Abstract: In a parallel flow heat exchanger having an inlet manifold connected to an outlet manifold by a plurality of parallel channels, a spirally shaped insert is disposed within the refrigerant flow path in the inlet manifold such that a swirling motion is imparted to the refrigerant flow in the manifold so as to cause a more uniform distribution of refrigerant to the individual channels. Various embodiments of the spirally shaped inserts are provided, including inserts designed for the internal flow of refrigerant therethrough and/or the external flow of refrigerant thereover.

Abstract: In a parallel flow evaporator, the inlet manifold construction consists of alternating expansion and contraction chambers to promote homogeneous conditions of the refrigerant, as it flows longitudinally through the inlet manifold, as a result of partial evaporation (throttling) and mixing and jetting effects (due to velocity augmentation). In a preferred embodiment, the parallel channels are fluidly connected to the expansion chambers so as to receive a homogeneous refrigerant mixture therefrom. In one embodiment, the expansion and contraction chambers are progressively smaller in size toward a downstream end, so as to accommodate the diminishing refrigerant flow as it progresses longitudinally along the inlet manifold. In another embodiment, the outlet manifold also consists of a repetitive pattern of alternating expansion and contraction chambers, so as to balance the impedances of the inlet manifold.

Abstract: In a parallel flow heat exchanger, which is susceptible to having a non-uniform distribution of a two-phase refrigerant flow to the individual channels, the resultant differences in the refrigerant flow therethrough are compensated and counter-balanced by a corresponding difference in the external heat transfer rate for the respective channels. In one embodiment, these differences are accomplished by variable characteristics of extended heat transfer surface elements such as fin type, fin density, fin geometry and difference in construction materials, and in another embodiment, by varying the airflow distribution over the cross-section area of the heat exchanger.
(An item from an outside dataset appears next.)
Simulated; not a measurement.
{"formula": "C19H16ClRh", "space_group": "C2", "property": "band gap", "method": {"name": "HSE06, without phonons or spin–orbit coupling, but for the values that name the coupling", "program": "dft", "known_error": ""}, "notes": ["If this gap lies between the filled and the empty d levels of Rh, excitations within that shell can absorb light far below it.", "HSE06's band edges were sought on its k-mesh, at points where the ground state's bands lie at or near their edges, and where its own levels pointed to a narrower gap. So a place that symmetry doesn't fix is usually taken from those bands, and is only rough.", "Coordinates of k are in the reciprocal axes of the conventional cell."], "structure": {"cell": {"a": 16.885, "b": 7.909, "c": 11.522, "beta": 105.76}, "sites": [["Rh", "4c", 0.0865, 0.0006, 0.0691], ["C", "4c", 0.0274, 0.4765, 0.7748], ["C", "4c", 0.0331, 0.3896, 0.6726], ["C", "4c", 0.069, 0.4186, 0.8889], ["C", "4c", 0.0818, 0.2451, 0.6848], ["C", "4c", 0.1077, 0.7967, 0.4844], ["C", "4c", 0.1145, 0.9241, 0.4048], ["C", "4c", 0.1164, 0.2705, 0.903], ["C", "4c", 0.1215, 0.1809, 0.2074], ["C", "4c", 0.1228, 0.1864, 0.7987], ["C", "4c", 0.1496, 0.6444, 0.4864], ["C", "4c", 0.1555, 0.2018, 0.0228], ["C", "4c", 0.164, 0.9022, 0.3258], ["C", "4c", 0.1679, 0.2991, 0.1429], ["C", "4c", 0.1707, 0.0344, 0.2401], ["C", "4c", 0.1985, 0.6208, 0.4081], ["C", "4c", 0.2041, 0.0529, 0.0539], ["C", "4c", 0.2058, 0.7486, 0.329], ["C", "4c", 0.2459, 0.0635, 0.1899], ["C", "4c", 0.2419, 0.7554, 0.793], ["H", "4c", 0.0103, 0.5891, 0.2345], ["H", "4c", -0.001, 0.4351, 0.5846], ["H", "4c", 0.0635, 0.4884, 0.9672], ["H", "4c", 0.0706, 0.8163, 0.5468], ["H", "4c", 0.0719, 0.2214, 0.2438], ["H", "4c", 0.0815, 0.0421, 0.4032], ["H", "4c", 0.0881, 0.1778, 0.6056], ["H", "4c", 0.1449, 0.5456, 0.5495], ["H", "4c", 0.1497, 0.4315, 0.137], ["H", "4c", 0.1592, 0.0721, 0.8073], ["H", "4c", 0.1976, 0.8032, 0.8389], ["H", "4c", 0.2011, 0.4822, 0.7756], ["H", "4c", 0.2314, 0.5027, 0.4097], ["H", "4c", 0.226, 0.9722, 0.9933], ["H", "4c", 0.2241, 0.793, 0.6982], ["H", "4c", 0.2435, 0.7294, 0.2676], ["Cl", "4c", 0.0277, 0.8731, 0.8774]], "relaxed_in": "r²SCAN+rVV10", "starting_structure": "a measured one from the Crystallography Open Database"}, "values": {"band_gap_eV": 3.06, "gap_type": "indirect, but nearly direct", "valence_top_at": "zone-boundary point k = (1, 0, 0)", "conduction_bottom_at": "near k = (0.68, 0, −0.29)", "least_direct_gap_eV": 3.08, "least_direct_gap_at": "zone-boundary point k = (1, 0, −0.5)", "band_gap_with_spin_orbit_eV": 3.04}, "ground_state": {"method": "r²SCAN+rVV10", "program": "dft", "energy_above_hull_meV_per_atom": 174, "band_gap_eV": 2.12, "magnetic_order": "none"}, "notes_on_the_results": {"notes": ["At their nearest, the two edges' k-points lie 0.23 Å⁻¹ apart.", "The gap with spin–orbit coupling is HSE06's, less the 0.02 eV that the coupling takes from the gap in r²SCAN on this structure."]}, "run_times": {"this_property": ["HSE06 single point with band energies (74 atoms, 15 k-points, bands at 7 k-points): 85 s on 32 vCPUs (Intel Xeon).", "r²SCAN single point, 2 runs (74 atoms): 11 s (15 k-points) and 22 s (72 k-points) on 16 vCPUs (AMD EPYC).", "r²SCAN single point with band energies, 3 runs (74 atoms, 15 k-points): from 27 s (bands at 38 k-points) to 61 s (bands at 51 k-points) on 16 vCPUs, summing to 2.0 min.", "r²SCAN+SOC single point with band energies (74 atoms, 15 k-points, with a search for the band edges over many further k-points): 2.0 min on 16 vCPUs (AMD EPYC).", "Together these used 2.0 vCPU-hours.", "Of these, the runs added for a study of the band edges with spin–orbit coupling (methods run: r²SCAN, r²SCAN+SOC) used 73 vCPU-minutes.", "A calculation may also rest on runs that weren't added for it."]}}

Abstract: In a parallel flow heat exchanger having an inlet manifold connected to a plurality of parallel channels, the degree of insertion depth of the parallel channels into the inlet manifold is variable so as to adjust the impedance to the refrigerant flow into the individual channels. The degree of insertion depth is progressively reduced toward a downstream end of the manifold for the individual channels or for the channel sections. The diameter of the inlet manifold is locally increased or its cross-section area altered in order to accommodate the flow of refrigerant around the tube insertions. Similar technique is applied to the outlet manifold as well to further balance hydraulic resistances.

Abstract: A comb-like insert having a body and plurality of tapered fingers is installed with its fingers disposed within respective minichannels. The fingers and their respective minichannels are so sized as to restrict the channels and frictionally hold the insert in place in one dimension while providing for gaps in another dimension such that the flow of refrigerant is somewhat obstructed but allowed to pass through the gaps between the insert fingers and the minichannel walls and then expand as it passes along the tapered fingers to thereby provide a more homogenous mixture to the individual minichannels. A provision is also made to hold the insert in its installed position by way of internal structure within the inlet manifold. In one embodiment, an internal plate is provided for that purpose, and the plate has openings formed therein for the equalization of pressure on either side thereof.